▸ WORK ITEM
Write out every record below exactly as it appears.
*** Opening of INFORMATION SUPPLIED ***
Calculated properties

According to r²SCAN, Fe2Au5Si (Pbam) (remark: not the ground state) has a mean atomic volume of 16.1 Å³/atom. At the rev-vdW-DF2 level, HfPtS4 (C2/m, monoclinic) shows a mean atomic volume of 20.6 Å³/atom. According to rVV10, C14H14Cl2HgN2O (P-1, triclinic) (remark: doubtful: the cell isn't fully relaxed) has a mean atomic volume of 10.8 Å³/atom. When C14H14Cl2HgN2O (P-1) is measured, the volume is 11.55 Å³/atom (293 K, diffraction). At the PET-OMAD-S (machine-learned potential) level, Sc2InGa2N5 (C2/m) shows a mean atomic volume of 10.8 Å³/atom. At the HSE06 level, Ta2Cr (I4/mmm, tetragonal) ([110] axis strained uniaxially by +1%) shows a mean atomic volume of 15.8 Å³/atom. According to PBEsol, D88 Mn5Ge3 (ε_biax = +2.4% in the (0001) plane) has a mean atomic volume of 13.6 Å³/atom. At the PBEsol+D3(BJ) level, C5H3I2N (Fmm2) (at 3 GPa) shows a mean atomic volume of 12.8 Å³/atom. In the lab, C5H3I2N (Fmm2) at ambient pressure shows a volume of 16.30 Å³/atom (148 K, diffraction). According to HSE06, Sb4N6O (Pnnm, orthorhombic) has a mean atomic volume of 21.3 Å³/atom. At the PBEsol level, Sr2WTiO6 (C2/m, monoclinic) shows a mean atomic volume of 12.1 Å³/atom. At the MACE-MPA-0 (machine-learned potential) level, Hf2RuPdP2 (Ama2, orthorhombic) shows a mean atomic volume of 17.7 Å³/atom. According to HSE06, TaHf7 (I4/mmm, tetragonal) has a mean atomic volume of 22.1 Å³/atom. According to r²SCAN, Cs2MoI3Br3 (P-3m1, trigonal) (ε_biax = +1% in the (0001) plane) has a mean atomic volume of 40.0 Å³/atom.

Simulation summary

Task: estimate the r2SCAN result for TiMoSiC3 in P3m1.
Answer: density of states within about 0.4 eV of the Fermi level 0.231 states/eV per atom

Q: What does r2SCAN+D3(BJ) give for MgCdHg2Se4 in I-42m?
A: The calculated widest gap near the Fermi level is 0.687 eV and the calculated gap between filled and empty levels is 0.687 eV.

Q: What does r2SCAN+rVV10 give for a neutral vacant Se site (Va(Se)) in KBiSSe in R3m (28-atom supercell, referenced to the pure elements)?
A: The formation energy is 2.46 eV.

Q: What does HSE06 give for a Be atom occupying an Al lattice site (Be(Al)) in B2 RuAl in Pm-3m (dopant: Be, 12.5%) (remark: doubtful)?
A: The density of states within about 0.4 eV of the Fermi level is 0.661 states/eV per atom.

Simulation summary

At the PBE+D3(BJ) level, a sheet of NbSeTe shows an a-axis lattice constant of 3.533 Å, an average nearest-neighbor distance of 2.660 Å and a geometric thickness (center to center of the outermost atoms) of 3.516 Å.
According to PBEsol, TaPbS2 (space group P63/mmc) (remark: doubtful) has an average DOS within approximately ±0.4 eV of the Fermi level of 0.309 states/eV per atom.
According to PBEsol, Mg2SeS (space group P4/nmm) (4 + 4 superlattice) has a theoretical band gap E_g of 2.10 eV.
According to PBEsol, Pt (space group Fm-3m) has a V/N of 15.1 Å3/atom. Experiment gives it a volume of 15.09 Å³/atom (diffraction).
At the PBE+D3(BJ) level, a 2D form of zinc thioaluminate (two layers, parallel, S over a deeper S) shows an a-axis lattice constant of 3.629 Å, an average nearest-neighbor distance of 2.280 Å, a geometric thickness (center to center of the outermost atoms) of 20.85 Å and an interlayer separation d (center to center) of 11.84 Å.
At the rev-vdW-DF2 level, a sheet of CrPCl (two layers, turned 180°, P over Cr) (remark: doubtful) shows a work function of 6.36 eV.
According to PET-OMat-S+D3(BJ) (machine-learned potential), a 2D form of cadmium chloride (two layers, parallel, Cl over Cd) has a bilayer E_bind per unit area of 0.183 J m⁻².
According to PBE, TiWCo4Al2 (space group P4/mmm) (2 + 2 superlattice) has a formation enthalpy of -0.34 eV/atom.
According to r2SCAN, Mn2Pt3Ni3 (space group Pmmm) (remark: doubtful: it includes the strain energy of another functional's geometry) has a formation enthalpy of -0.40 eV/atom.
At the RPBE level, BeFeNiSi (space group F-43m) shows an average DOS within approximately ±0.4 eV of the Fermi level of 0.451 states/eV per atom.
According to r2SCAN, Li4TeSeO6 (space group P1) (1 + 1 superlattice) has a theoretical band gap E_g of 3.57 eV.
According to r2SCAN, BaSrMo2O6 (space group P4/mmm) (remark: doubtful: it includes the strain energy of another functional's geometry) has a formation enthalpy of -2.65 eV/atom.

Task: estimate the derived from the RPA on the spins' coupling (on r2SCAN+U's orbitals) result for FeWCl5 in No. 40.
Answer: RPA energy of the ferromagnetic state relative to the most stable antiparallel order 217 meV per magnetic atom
*** Close of INFORMATION SUPPLIED ***
▸ RESPONSE
Calculated properties

According to r²SCAN, Fe2Au5Si (Pbam) (remark: not the ground state) has a mean atomic volume of 16.1 Å³/atom. At the rev-vdW-DF2 level, HfPtS4 (C2/m, monoclinic) shows a mean atomic volume of 20.6 Å³/atom. According to rVV10, C14H14Cl2HgN2O (P-1, triclinic) (remark: doubtful: the cell isn't fully relaxed) has a mean atomic volume of 10.8 Å³/atom. When C14H14Cl2HgN2O (P-1) is measured, the volume is 11.55 Å³/atom (293 K, diffraction). At the PET-OMAD-S (machine-learned potential) level, Sc2InGa2N5 (C2/m) shows a mean atomic volume of 10.8 Å³/atom. At the HSE06 level, Ta2Cr (I4/mmm, tetragonal) ([110] axis strained uniaxially by +1%) shows a mean atomic volume of 15.8 Å³/atom. According to PBEsol, D88 Mn5Ge3 (ε_biax = +2.4% in the (0001) plane) has a mean atomic volume of 13.6 Å³/atom. At the PBEsol+D3(BJ) level, C5H3I2N (Fmm2) (at 3 GPa) shows a mean atomic volume of 12.8 Å³/atom. In the lab, C5H3I2N (Fmm2) at ambient pressure shows a volume of 16.30 Å³/atom (148 K, diffraction). According to HSE06, Sb4N6O (Pnnm, orthorhombic) has a mean atomic volume of 21.3 Å³/atom. At the PBEsol level, Sr2WTiO6 (C2/m, monoclinic) shows a mean atomic volume of 12.1 Å³/atom. At the MACE-MPA-0 (machine-learned potential) level, Hf2RuPdP2 (Ama2, orthorhombic) shows a mean atomic volume of 17.7 Å³/atom. According to HSE06, TaHf7 (I4/mmm, tetragonal) has a mean atomic volume of 22.1 Å³/atom. According to r²SCAN, Cs2MoI3Br3 (P-3m1, trigonal) (ε_biax = +1% in the (0001) plane) has a mean atomic volume of 40.0 Å³/atom.

Simulation summary

Task: estimate the r2SCAN result for TiMoSiC3 in P3m1.
Answer: density of states within about 0.4 eV of the Fermi level 0.231 states/eV per atom

Q: What does r2SCAN+D3(BJ) give for MgCdHg2Se4 in I-42m?
A: The calculated widest gap near the Fermi level is 0.687 eV and the calculated gap between filled and empty levels is 0.687 eV.

Q: What does r2SCAN+rVV10 give for a neutral vacant Se site (Va(Se)) in KBiSSe in R3m (28-atom supercell, referenced to the pure elements)?
A: The formation energy is 2.46 eV.

Q: What does HSE06 give for a Be atom occupying an Al lattice site (Be(Al)) in B2 RuAl in Pm-3m (dopant: Be, 12.5%) (remark: doubtful)?
A: The density of states within about 0.4 eV of the Fermi level is 0.661 states/eV per atom.

Simulation summary

At the PBE+D3(BJ) level, a sheet of NbSeTe shows an a-axis lattice constant of 3.533 Å, an average nearest-neighbor distance of 2.660 Å and a geometric thickness (center to center of the outermost atoms) of 3.516 Å.
According to PBEsol, TaPbS2 (space group P63/mmc) (remark: doubtful) has an average DOS within approximately ±0.4 eV of the Fermi level of 0.309 states/eV per atom.
According to PBEsol, Mg2SeS (space group P4/nmm) (4 + 4 superlattice) has a theoretical band gap E_g of 2.10 eV.
According to PBEsol, Pt (space group Fm-3m) has a V/N of 15.1 Å3/atom. Experiment gives it a volume of 15.09 Å³/atom (diffraction).
At the PBE+D3(BJ) level, a 2D form of zinc thioaluminate (two layers, parallel, S over a deeper S) shows an a-axis lattice constant of 3.629 Å, an average nearest-neighbor distance of 2.280 Å, a geometric thickness (center to center of the outermost atoms) of 20.85 Å and an interlayer separation d (center to center) of 11.84 Å.
At the rev-vdW-DF2 level, a sheet of CrPCl (two layers, turned 180°, P over Cr) (remark: doubtful) shows a work function of 6.36 eV.
According to PET-OMat-S+D3(BJ) (machine-learned potential), a 2D form of cadmium chloride (two layers, parallel, Cl over Cd) has a bilayer E_bind per unit area of 0.183 J m⁻².
According to PBE, TiWCo4Al2 (space group P4/mmm) (2 + 2 superlattice) has a formation enthalpy of -0.34 eV/atom.
According to r2SCAN, Mn2Pt3Ni3 (space group Pmmm) (remark: doubtful: it includes the strain energy of another functional's geometry) has a formation enthalpy of -0.40 eV/atom.
At the RPBE level, BeFeNiSi (space group F-43m) shows an average DOS within approximately ±0.4 eV of the Fermi level of 0.451 states/eV per atom.
According to r2SCAN, Li4TeSeO6 (space group P1) (1 + 1 superlattice) has a theoretical band gap E_g of 3.57 eV.
According to r2SCAN, BaSrMo2O6 (space group P4/mmm) (remark: doubtful: it includes the strain energy of another functional's geometry) has a formation enthalpy of -2.65 eV/atom.

Task: estimate the derived from the RPA on the spins' coupling (on r2SCAN+U's orbitals) result for FeWCl5 in No. 40.
Answer: RPA energy of the ferromagnetic state relative to the most stable antiparallel order 217 meV per magnetic atom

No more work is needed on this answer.